Poppies painted by Pam Kelly
Today is a day to remember.
They went with songs to the battle, they were young.
Straight of limb, true of eyes, steady and aglow.

They were staunch to the end against odds uncounted,They fell with their faces to the foe.We will remember them.
Also it is the day we celebrate St Martin of Tours – patron saint of France. Martin was a soldier who changed sides. He was a Roman soldier who became a “soldier of Christ” whereupon he declared, “I cannot fight”.Martin is famous for having halved his cloak to share it with a beggar. The cloak became an important relic which was specially cared by a priest in its reliquary. Wikipedia tells us that this priest was called “acappellanu” and “ultimately all priests who served the military were called cappellani. The French translation is chapelains, from which the English word chaplain is derived.”

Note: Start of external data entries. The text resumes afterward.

DFT results

Task: estimate the BLYP result for the (010) surface of In2GaAlN4 (Cm) (5.0 Å film).
Answer: electron affinity χ 4.25 eV

Task: estimate the GGA-PBEsol result for monoclinic dicopper tin trisulfide.
Answer: V/N 19.5 Å³ per atom
In the lab, it shows a volume of 20.11 Å³/atom (diffraction).

Q: What does HSE06@PBE give for GeSi2O6 (C2, no. 5)?
A: The theoretical largest energy gap near the Fermi level is 6.686 eV and the theoretical E_gap (HOMO-LUMO) is 6.686 eV.

Task: estimate the r2SCAN meta-GGA result for aluminum niobate (I-4m2, no. 119).
Answer: theoretical largest energy gap near the Fermi level 2.110 eV and theoretical E_gap (HOMO-LUMO) 2.110 eV

Q: What does r2SCAN meta-GGA give for the Sc3Al2N5(100) surface (C2/m, no. 12) (thickness t = 13.2 Å)?
A: The average nearest-neighbor distance is 2.031 Å, the extent of the slab's atomic coordinates along the surface normal is 12.08 Å and the minimum nearest-neighbour distance is 1.846 Å.

Q: What does MACE-MPA-0 (machine-learned potential) give for the neutral In_i defect in ScInN2 (P-6m2, no. 187) (relative to the pure elements, supercell of 32 atoms)?
A: The defect formation enthalpy ΔHf is 5.60 eV.

Q: What does Stillinger-Weber (force field) give for CdZnTeSe (R3m, no. 160)?
A: The V/N is 28.1 Å³ per atom.

Q: What does r2SCAN meta-GGA give for the Te_S defect in Zn2SSe (P-4m2, no. 115) (substituted fraction x = 1/8)?
A: The substitutional energy is 1.06 eV.

Q: What does GGA-PBEsol give for the Ga2AlP2As(010) surface (Cm, no. 8) (thickness t = 3.9 Å)?
A: The theoretical band gap Eg is 1.79 eV.

Task: estimate the GGA-PBEsol result for a neutral Co vacancy in TaNbCo4 (F-43m) (24-atom cell, from the pure elements).
Answer: defect formation enthalpy ΔHf 2.32 eV

Q: What does revPBE give for a neutral Y vacancy in YAl3O6 (R3) (40-atom cell, from the pure elements) (remark: doubtful: it includes the strain energy of another functional's geometry)?
A: The defect formation enthalpy ΔHf is 11.79 eV.

Task: estimate the GGA-PBEsol result for the Ni2GeSi(010) surface (P2_1/m, no. 11) (thickness t = 5.1 Å).
Answer: density of states within about 0.2 eV of the Fermi energy 0.505 states/eV per atom

Task: estimate the GGA-PBEsol result for a (0001)-oriented slab of Al3Ni2 (with a thickness of about 10 Å).
Answer: work function 4.08 eV

Task: estimate the GGA-PBE result for the SnGe2S3(11-20) surface (P3m1, no. 156) (thickness t = 7.7 Å).
Answer: valence band maximum below the vacuum level 4.70 eV

Q: What does SevenNet-l3i5 (machine-learned potential) give for Cs2AgTiF6 (Fm-3m, no. 225)?
A: The V/N is 22.6 Å³ per atom.

Task: estimate the GGA-PBEsol result for the beta-cesium chromium trichloride(010) surface (thickness t = 7.1 Å) (remark: not the ground state).
Answer: max. atomic spin moment ms 3.312 μB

St Martin and the Beggar by El Greco

This gives a fascinating insight into Christian ministry with “chaplaincy” grounded in this act of love – the sharing of the cloak. There is a further twist to the story in that Martin discovered his cloak restored when he woke one morning. Love defies the accountant and moves us into a world of magic and mystery. How can one cloak become one and a half cloaks, or even two cloaks? (Because I bet it wasn’t only Martin who was so blessed). Jesus defies accountancy logic when he declares that “whoever wants to save his life will lose it, but whoever loses his life me will find it” (Matt 16:25). This mystery means that those who are determined to give of themselves don’t need to count the cost.

Those who give their life for their friends have a love which is supreme. There is no greater love than this – and there is no waste in such love. Simon Marsh has a wonderful story on his blog about the war veteran being greeted by a grandchild from one of the villages he helped to liberate. Such stories highlight the life-giving commitment of people who share Martin’s vocation as soldiers and chaplains. But Martin’s declaration sounds a warning at a time when we tend to avoid the hard questions of war – when life is wasted and brutalised. “I am a soldier of Christ. I will not fight.”